With some reflection and maturity I realized it’s not their fault. They (Chris and Sarah above) are trying to help people; and I’m sure they’ve done so successfully many times over. However, they and I seem occupied with different audiences.
The “regular people”, the ones who are mostly overweight, mostly diabetic, mostly trying to stay informed, mostly do the right thing(s), and are mostly on social media are exactly the ones who need that type of blunt and broad messaging.
They are not the types of people I identify with, training with, or mostly even working with these days. For example, there is a U-curve regarding the effectiveness of exercise in treating PTSD with veterans (ref.) — something I pointed out in Sarah’s post above and didn’t get a response.

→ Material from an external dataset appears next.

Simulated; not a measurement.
{"formula": "K2Be(SO4)2·2H2O", "space_group": "P2_1/c", "property": "electric field gradients and quadrupole couplings", "method": {"name": "r²SCAN", "program": "dft", "known_error": "In our tests on 74 crystals, 83 quadrupole couplings of various elements lay typically 10% from the measured ones, and within 25% four times in five, though small ones can be far off."}, "notes": ["The gradients are for atoms at rest. Vzz is the tensor's principal value of largest size. A coupling is the size of eQVzz/h, for the isotope's tabulated quadrupole moment Q (Stone, IAEA, INDC(NDS)-0833, 2021). A site's number counts its element's sites in the structure's order.", "Our tests had no ²H. Where water or a CH₃, NH₃ or NH₄ group turns, a measured coupling is an average, and can be far smaller.", "The remaining notes are on the crystal's structure and ground state.", "The gap in r²SCAN is typically 20 to 30% too narrow, by our tests."], "structure": {"cell": {"a": 11.109, "b": 11.551, "c": 7.281, "beta": 95.92}, "sites": [["K", "4e", 0.0917, 0.2413, 0.4771], ["K", "4e", 0.3891, 0.0982, 0.8227], ["Be", "4e", 0.233, 0.583, 0.9097], ["H", "4e", 0.0892, 0.5171, 0.6968], ["H", "4e", 0.1883, 0.5854, 0.5951], ["H", "4e", 0.2948, 0.7293, 0.3868], ["H", "4e", 0.4074, 0.6869, 0.9631], ["S", "4e", 0.1259, 0.5531, 0.2473], ["S", "4e", 0.3663, 0.1134, 0.3299], ["O", "4e", 0.01, 0.5948, 0.3059], ["O", "4e", 0.1294, 0.0732, 0.7414], ["O", "4e", 0.1353, 0.6039, 0.059], ["O", "4e", 0.1497, 0.5801, 0.711], ["O", "4e", 0.229, 0.5966, 0.3752], ["O", "4e", 0.269, 0.1867, 0.2406], ["O", "4e", 0.3101, 0.0312, 0.4611], ["O", "4e", 0.3251, 0.6906, 0.8963], ["O", "4e", 0.4254, 0.0458, 0.1954], ["O", "4e", 0.4521, 0.1852, 0.4491]], "relaxed_in": "r²SCAN", "starting_structure": "a calculated one from the Materials Project"}, "values": {"sites": {"K1": {"Vzz_1e21_V_per_m2": -0.69, "asymmetry": 0.66, "Vzz_axis": "at 47° to its shortest bond (to O)", "isotope": "39K", "quadrupole_coupling_size_MHz": 1.01, "highest_NQR_line_MHz": 0.541}, "K2": {"Vzz_1e21_V_per_m2": 1.36, "asymmetry": 0.34, "Vzz_axis": "at 62° to its shortest bond (to O)", "isotope": "39K", "quadrupole_coupling_size_MHz": 1.99, "highest_NQR_line_MHz": 1.01}, "Be": {"Vzz_1e21_V_per_m2": -0.077, "asymmetry": 0.61, "isotope": "9Be", "quadrupole_coupling_size_MHz": 0.099, "highest_NQR_line_MHz": 0.052}, "H1": {"Vzz_1e21_V_per_m2": 3.03, "asymmetry": 0.14, "isotope": "2H", "quadrupole_coupling_size_MHz": 0.21, "highest_NQR_line_MHz": 0.165}, "H2": {"Vzz_1e21_V_per_m2": 3.1, "asymmetry": 0.15, "isotope": "2H", "quadrupole_coupling_size_MHz": 0.214, "highest_NQR_line_MHz": 0.169}, "H3": {"Vzz_1e21_V_per_m2": 3.21, "asymmetry": 0.14, "isotope": "2H", "quadrupole_coupling_size_MHz": 0.222, "highest_NQR_line_MHz": 0.174}, "H4": {"Vzz_1e21_V_per_m2": 2.9, "asymmetry": 0.16, "isotope": "2H", "quadrupole_coupling_size_MHz": 0.201, "highest_NQR_line_MHz": 0.158}, "S1": {"Vzz_1e21_V_per_m2": 2.21, "asymmetry": 0.58, "isotope": "33S", "quadrupole_coupling_size_MHz": 3.71, "highest_NQR_line_MHz": 1.96}, "S2": {"Vzz_1e21_V_per_m2": 3.2, "asymmetry": 0.4, "isotope": "33S", "quadrupole_coupling_size_MHz": 5.36, "highest_NQR_line_MHz": 2.75}, "O1": {"Vzz_1e21_V_per_m2": 13.3, "asymmetry": 0.1, "isotope": "17O", "quadrupole_coupling_size_MHz": 8.21, "highest_NQR_line_MHz": 2.46}, "O2": {"Vzz_1e21_V_per_m2": 13.1, "asymmetry": 0.05, "isotope": "17O", "quadrupole_coupling_size_MHz": 8.14, "highest_NQR_line_MHz": 2.44}, "O3": {"Vzz_1e21_V_per_m2": 14.4, "asymmetry": 0.18, "isotope": "17O", "quadrupole_coupling_size_MHz": 8.89, "highest_NQR_line_MHz": 2.65}, "O4": {"Vzz_1e21_V_per_m2": -13.0, "asymmetry": 0.66, "isotope": "17O", "quadrupole_coupling_size_MHz": 8.02, "highest_NQR_line_MHz": 2.24}, "O5": {"Vzz_1e21_V_per_m2": 13.5, "asymmetry": 0.14, "isotope": "17O", "quadrupole_coupling_size_MHz": 8.38, "highest_NQR_line_MHz": 2.5}, "O6": {"Vzz_1e21_V_per_m2": 13.3, "asymmetry": 0.03, "isotope": "17O", "quadrupole_coupling_size_MHz": 8.24, "highest_NQR_line_MHz": 2.47}, "O7": {"Vzz_1e21_V_per_m2": 14.4, "asymmetry": 0.2, "isotope": "17O", "quadrupole_coupling_size_MHz": 8.92, "highest_NQR_line_MHz": 2.66}, "O8": {"Vzz_1e21_V_per_m2": -13.5, "asymmetry": 0.64, "isotope": "17O", "quadrupole_coupling_size_MHz": 8.33, "highest_NQR_line_MHz": 2.34}, "O9": {"Vzz_1e21_V_per_m2": 13.0, "asymmetry": 0.06, "isotope": "17O", "quadrupole_coupling_size_MHz": 8.07, "highest_NQR_line_MHz": 2.42}, "O10": {"Vzz_1e21_V_per_m2": 13.8, "asymmetry": 0.01, "isotope": "17O", "quadrupole_coupling_size_MHz": 8.57, "highest_NQR_line_MHz": 2.57}}}, "ground_state": {"method": "r²SCAN", "program": "dft", "energy_above_hull_meV_per_atom": 0, "magnetic_order": "none"}, "run_times": {"this_property": ["r²SCAN single point with electric field gradients (76 atoms, 40 k-points): 38 s on 16 vCPUs (AMD EPYC)."]}}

I suspect that the types of people who’s depression is “cured” with diet and exercise are mostly curing shitty lifestyle (metabolic, movement, and environmental habits). I’m not trying to minimize anyone’s suffering. I’m trying to illustrate the depth and complexity of human nature. We are fundamentally relational creatures and a large part of “healing” takes place therein.
I’m also not making an excuse for anyone’s lack of responsibility for their diet and fitness. There are multitudes of benefits to eating more meat and exercising more. That message is relevant to more than 90% of people receiving the posts above.
What happens when exercise becomes a form of self-harm and deprecation? A tool for avoidance, shame, and masochism? And the same of diet and the corresponding pathological need for control? The need to be “right”? The quest for a panacea? The inability to tolerate ambiguity and uncertainty?
I’ve seen it. I’ve lived it. I work with it every day.
I don’t get angry at those types of Instagram posts, though I’m aware of my initial inclination. I recognize the difference in function. Mass appeal will inevitably water itself down, yet it has it’s usefulness I suppose. If there is another MO I’m not privy to, or just not intelligent enough to recognize, then so be it.
Nutrition started as a performance-seeking means to an end for me in the early 2010s — performance at all / any cost; even over health. The intention shifted over the next 10+ years to something more akin to “we all have to eat, so I might as well learn to do it intelligently.”
There are a few other things we all have to do:
Occupy Space (move through and exist in an environment)
Relate / Attach to Others (even through avoidance or dismissal)
We might as well learn to do those things well also.
Much more congruent with the needs of my life, my lunch break routine looks like:
Find a green space.
Find a sunny spot.
Take shoes and socks off to sit on the ground.
Breathing exercise (~5-10 min)
Mobility routine (~5-10 min)
Maybe you don’t need 10,000 (more) steps, a cold plunge, a sauna, more supplements, more time, more hacks, more news, more “social” media, more bullshit…
Maybe you need more sustenance. Maybe you need more focus rather than more time. Maybe you needs something important; important enough that all the biohacks, memes, and RCTs in the world could never fill the void you’re left with without it.
Maybe you need to breathe.
“When you think you do, when you feel you become.”